■ BRIEF ■
Using the workshop page on joining datasets, answer these questions.
1. On which two dates in October 2022 does the workshop take place?
2. Which function binds dataframes side-by-side?
3. From which package is the US crime data downloaded?

■ PROVIDED PASSAGE ■
....

This page contains material for NSCR Carpentries, a two-day workshop hosted by the NSCR with support from Data and Software Carpentries on 5 and 12 October, 2022.
Last week, we covered various different transform
functions such as filter()
, mutate()
and
group_by()
. Most or all of the functions we used were in
dplyr
- a popular and powerful package within the
tidyverse
.
This morning, we extend that a little by covering joining
(or ‘merging’), which is useful when we want to ‘join’ or ‘stick’ two
(or more) datasets together. After that, we cover tidy
functions within the aptly named tidyr
package – again, all
within the tidyverse
. This includes the long-wide and
wide-long transformations. In the afternoon we cover data visualization.
As you will have realised, we are focusing on the tiyverse
set of packages, so make you sure you have it installed and loaded in
your script for the day!
It is likely that at some point you will need to join two datasets together. For example, if you wanted to examine the relationship between police-recorded crime and neighbourhood deprivation, you would probably need to collate data from two sources: the police, and the census bureau, and then join the two datasets together by some common variable, such as a neighbourhood name or id code. Here, we cover two ways of joining datasets together. The first is binding which simply ‘sticks’ to datasets together. The second is joining which performs a merge based on one or more variables which are common between the datasets.
One of the crudest (but often perfectly acceptable) ways of sticking
dataframes together is ‘binding’. You can either bind top-to-bottom
using bind_rows()
or side-by-side using
bind_cols()
. This is demonstrated visually below. Note that
when binding, there is no requirement for the datasets to have common
identifier variables: you really are just sticking them together. This
is easy but rather risky, as we will see.
Source: William Surles
Let’s first demonstrate bind_rows()
. We begin by
re-downloading some of the US crime data that we used yesterday from the
crimedata
package. As before, ensure that the package is
installed and loaded. This time, we download data for 2016 and
20171. To
speed things up, we download only a sample of the whole data each
time.
crimes_2016 <- get_crime_data(years = 2016, type = "sample")
crimes_2017 <- get_crime_data(years = 2017, type = "sample")

....

■ INPUT DATA ■
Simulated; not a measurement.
{"property": "adsorption energy", "adsorbate": "CH3", "adsorbate_name": "methyl radical", "adsorbate_formula": "CH3", "surface": "a free monolayer of MoS₂", "series": ["Adsorption of CHx on a free monolayer of MoS₂, changing the number of H", "Adsorption of the radicals CH3, NH2, OH and F on a free monolayer of MoS₂, changing the element"], "definition": "The energy of the slab with one adsorbate, less those of the relaxed clean slab and the free adsorbate, so that a negative one means binding. It has no zero-point, thermal or spin–orbit term.", "method": "Plane-wave PAW DFT, with a dipole correction and Gaussian smearing of 0.01 eV, extrapolated to none. r²SCAN+rVV10 relaxed the slabs at a cutoff of 570 eV with a shifted 2×2 mesh. rev-vdW-DF2, RPBE-D3 and HSE06-D3 are self-consistent single points on those structures, at 510 eV. D3 is the dftd3 library's, with zero damping for RPBE and Becke–Johnson damping for HSE06. The free adsorbate is in a box, at Γ. The DFT code's cutoffs are the middle of a smooth edge, and its single points have its search for lower electronic states. Its runs with the adsorbate are spin-polarised, with the total moment held. This state may have a partly filled band, so it and the clean slab also had single points with a shifted 4×4 mesh. Those move its energy in r²SCAN+rVV10 only by 0.00 eV, and the first mesh's values are kept.", "slab": "The sheet has the bulk crystal's lattice, and one atom is held so that it can't drift. Its cell has 32 S and 16 Mo, and one adsorbate on one side, which is 0.72 per nm².", "search": "The learned potential PET-MAD with D3 proposed poses from 80 starts and 48 further moves. DFT took a few steps in 4 trials, and went on to relax 4. The search was for the whole molecule, and didn't look for its reactions, whose products may lie much lower. Starts were put in contact, so a barrier may lie between the gas and a structure here.", "known_errors": "Against 9 measured energies of hydrocarbons, N₂ and CO on graphite or graphene, r²SCAN+rVV10 passed our check. It missed them by 0.01 eV on average (3% of their mean), and changes between like cases by 0.02 eV (7%). The other methods' errors in the energies were 6% in rev-vdW-DF2 and 6% in RPBE-D3. None of those adsorbates was a radical or a reactive fragment, so this case counts as unchecked. In 76 adsorptions of molecules on silicon and, less often, its oxide and nitride, mostly weak ones, the mean differences from our values corrected to CCSD(T) were 8% (0.05 eV) for r²SCAN+rVV10, 10% for rev-vdW-DF2, 12% for ωB97M-V, 15% for RPBE-D3 and 17% for HSE06-D3. In 70 random cases, two searches that were at least as thorough as this one differed by over 0.05 eV in five (by up to 1.2 eV, or about 50%), and in a sixth only one of them found a minimum with the molecule whole. So a lower structure is missed in a few per cent or more. In 25 cases, 1.3 to 2 times the area moved the energy by 0.02 eV on average (1%), and 0.19 at most. In 27 cases on nine crystalline faces, a slab half as thick again moved it by 0.01 eV on average (1%) and 0.08 at most, but on rutile TiO₂(110) the thickness moved it by up to 0.3 eV (12%).", "doubts": ["Some of these results are doubtful; see the notes after them."], "adsorption_energy_eV": {"r²SCAN+rVV10": -0.23, "rev-vdW-DF2": -0.33, "RPBE-D3": -0.22, "HSE06-D3": -0.57}, "agreement": "The 4 functionals agree on the sign. They span 0.35 eV, or 152% of r²SCAN+rVV10's value.", "in_r²SCAN+rVV10": {"geometry": {"about": "A bond here is a distance within 0.4 Å of the sum of two covalent radii, or 0.3 Å with H.", "binding": "Its C is bonded to 1 S of the surface.", "bonds_to_the_surface": {"adsorbate C (which had bonds to 3 H) to surface S (which had bonds to 3 Mo)": {"ang": [1.79], "bond_index_ICOBI": [0.94]}}, "height_of_its_lowest_C_over_the_outermost_S_ang": 1.66, "its_most_changed_bonds_free_and_adsorbed_ang": {"C–H": [[1.078, 1.089], [1.078, 1.089], [1.078, 1.089]]}, "angles_free_and_adsorbed_deg": {"at its bonded C": [[120.0, 120.0, 120.0], [111.2, 111.2, 111.3]]}, "largest_move_in_the_slab_but_for_H_ang": {"S": 0.15}, "shortest_distance_to_its_periodic_images_ang": 10.9}, "parts_of_the_energy_eV": {"straining_the_slab": 0.38, "straining_the_adsorbate": 0.24, "joining_the_two_in_those_shapes": -0.85}, "rVV10's_term_within_the_whole_eV": -0.16, "bader_charges_e": {"net_on_the_adsorbate's_atoms": 0.17, "at_its_closest_bonds_before_and_after": {"adsorbate C (which had bonds to 3 H)": [-0.1, -0.08], "surface S (which had bonds to 3 Mo)": [-0.66, -0.45]}}, "dipole_of_the_free_adsorbate_debye": 0.0, "shift_of_the_vacuum_level_on_adsorption_eV": -0.53, "moments_muB": {"free_adsorbate": 1.0, "clean_slab": 0.0, "slab_with_the_adsorbate": 1.0, "of_which_on_the_adsorbate_by_hirshfeld": 0.0, "largest_on_an_atom_of_the_slab": {"Mo": 0.35}}, "vibrations": {"about": "Harmonic and unscaled. The slab is fixed but for atoms bonded to the adsorbate (unless 6.5 or more times as heavy as their partner), so some modes are partly the slab's. The zero-point change is with all of it fixed. The adsorbed list has only modes with over 12% of their kinetic energy on the adsorbate. Modes against the surface are rough, and those under 100 cm⁻¹ aren't listed.", "free_per_cm": [3295, 3294, 3111, 1401, 1401, 552], "adsorbed_per_cm": [3151, 3149, 3038, 1433, 1432, 1314, 959, 957, 721, 266, 148, 146], "change_of_zero_point_energy_on_adsorption_eV": 0.2}, "other_relaxed_structures": [{"binding": "No atom of it is within bonding distance of the surface, and it has no ordinary hydrogen bond.", "energy_from_the_same_zero_eV": -0.15}], "structure": {"about": "In Å, from the slab's nearest atom, with z along the outward normal.", "cell_ang": [[12.693, 0.0, 0.0], [-6.346, 10.992, 0.0], [0.0, 0.0, 20.0]], "adsorbate": ["C 0.03 0.02 1.79", "H 0.95 -0.46 2.11", "H 0.00 1.06 2.12", "H -0.84 -0.53 2.14"], "nearest_atoms_of_the_slab": ["S 0.00 0.00 0.00", "S 3.22 0.02 0.14", "S -1.55 2.83 0.17", "S -1.56 -2.75 0.14", "S 1.63 2.78 0.14", "S 1.67 -2.76 0.17", "S -3.15 0.02 0.14", "Mo 1.66 0.96 -1.42", "Mo 0.09 -1.93 -1.41", "Mo -1.62 1.04 -1.41"]}}, "orbital_levels_from_the_vacuum_eV": {"about": "A thin slab's edges differ from a thick crystal's, and may be those of either face. An empty level within 1.2 eV of the vacuum is left out.", "r²SCAN+rVV10": {"clean_slab_over_the_whole_zone": {"highest_filled": -6.16, "lowest_empty": -4.4}, "free_adsorbate": {"highest_filled": -5.86, "lowest_empty": -2.01}, "clean_slab_on_the_mesh": {"highest_filled": -6.19, "lowest_empty": -4.34}, "with_the_adsorbate_on_the_mesh": {"highest_filled": -3.99, "lowest_empty": -3.82, "shares_of_those_on_the_adsorbate": [0.01, 0.0]}}, "HSE06": {"clean_slab_over_the_whole_zone": {"highest_filled": -6.38, "lowest_empty": -4.23}, "free_adsorbate": {"highest_filled": -6.41, "lowest_empty": -2.01}, "clean_slab_on_the_mesh": {"highest_filled": -6.44, "lowest_empty": -4.16}, "with_the_adsorbate_on_the_mesh": {"highest_filled": -4.35, "lowest_empty": -3.66, "shares_of_those_on_the_adsorbate": [0.01, 0.0]}}}, "notes_on_the_results": {"doubts": ["With the adsorbate the slab has little or no gap in r²SCAN+rVV10, so the energy may depend more than usual on the cell, the mesh and the functional."]}, "runs_below": "They are those on the slab with its adsorbate, and any that ran out of memory. The references' had like inputs, and are left out with their warnings. The first steps were stopped after six on purpose, which the DFT code can call a failure.", "run_times": ["search for poses with the learned potential PET-MAD-S 1.6.0 and D3 (52 atoms): 257 s on 16 vCPUs (AMD EPYC).", "r²SCAN+rVV10 first steps from several poses in the DFT code (52 atoms): 496 s on 8 vCPUs (AMD EPYC).", "r²SCAN+rVV10 relaxation, 3 runs (52 atoms): 320 to 718 s each on 8 vCPUs (AMD EPYC, Intel Xeon).", "r²SCAN+rVV10 forces at displaced structures, for vibrations, in the DFT code (52 atoms): 1,575 s on 8 vCPUs (AMD EPYC).", "r²SCAN+rVV10 single point, 2 runs (52 atoms): 158 to 1,505 s each on 8 vCPUs (AMD EPYC, Intel Xeon).", "rev-vdW-DF2 and RPBE single points (52 atoms): 550 s on 8 vCPUs (Intel Xeon).", "run in the DFT code that needed more memory: 2,977 s on 8 vCPUs (Intel Xeon).", "HSE06 single point (52 atoms): 1,330 s on 16 vCPUs (Intel Xeon).", "r²SCAN+rVV10 single point (52 atoms): 768 s on 16 vCPUs (Intel Xeon)."]}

....

■ FINAL ANSWER ■
1. 5 and 12 October
2. bind_cols()
3. crimedata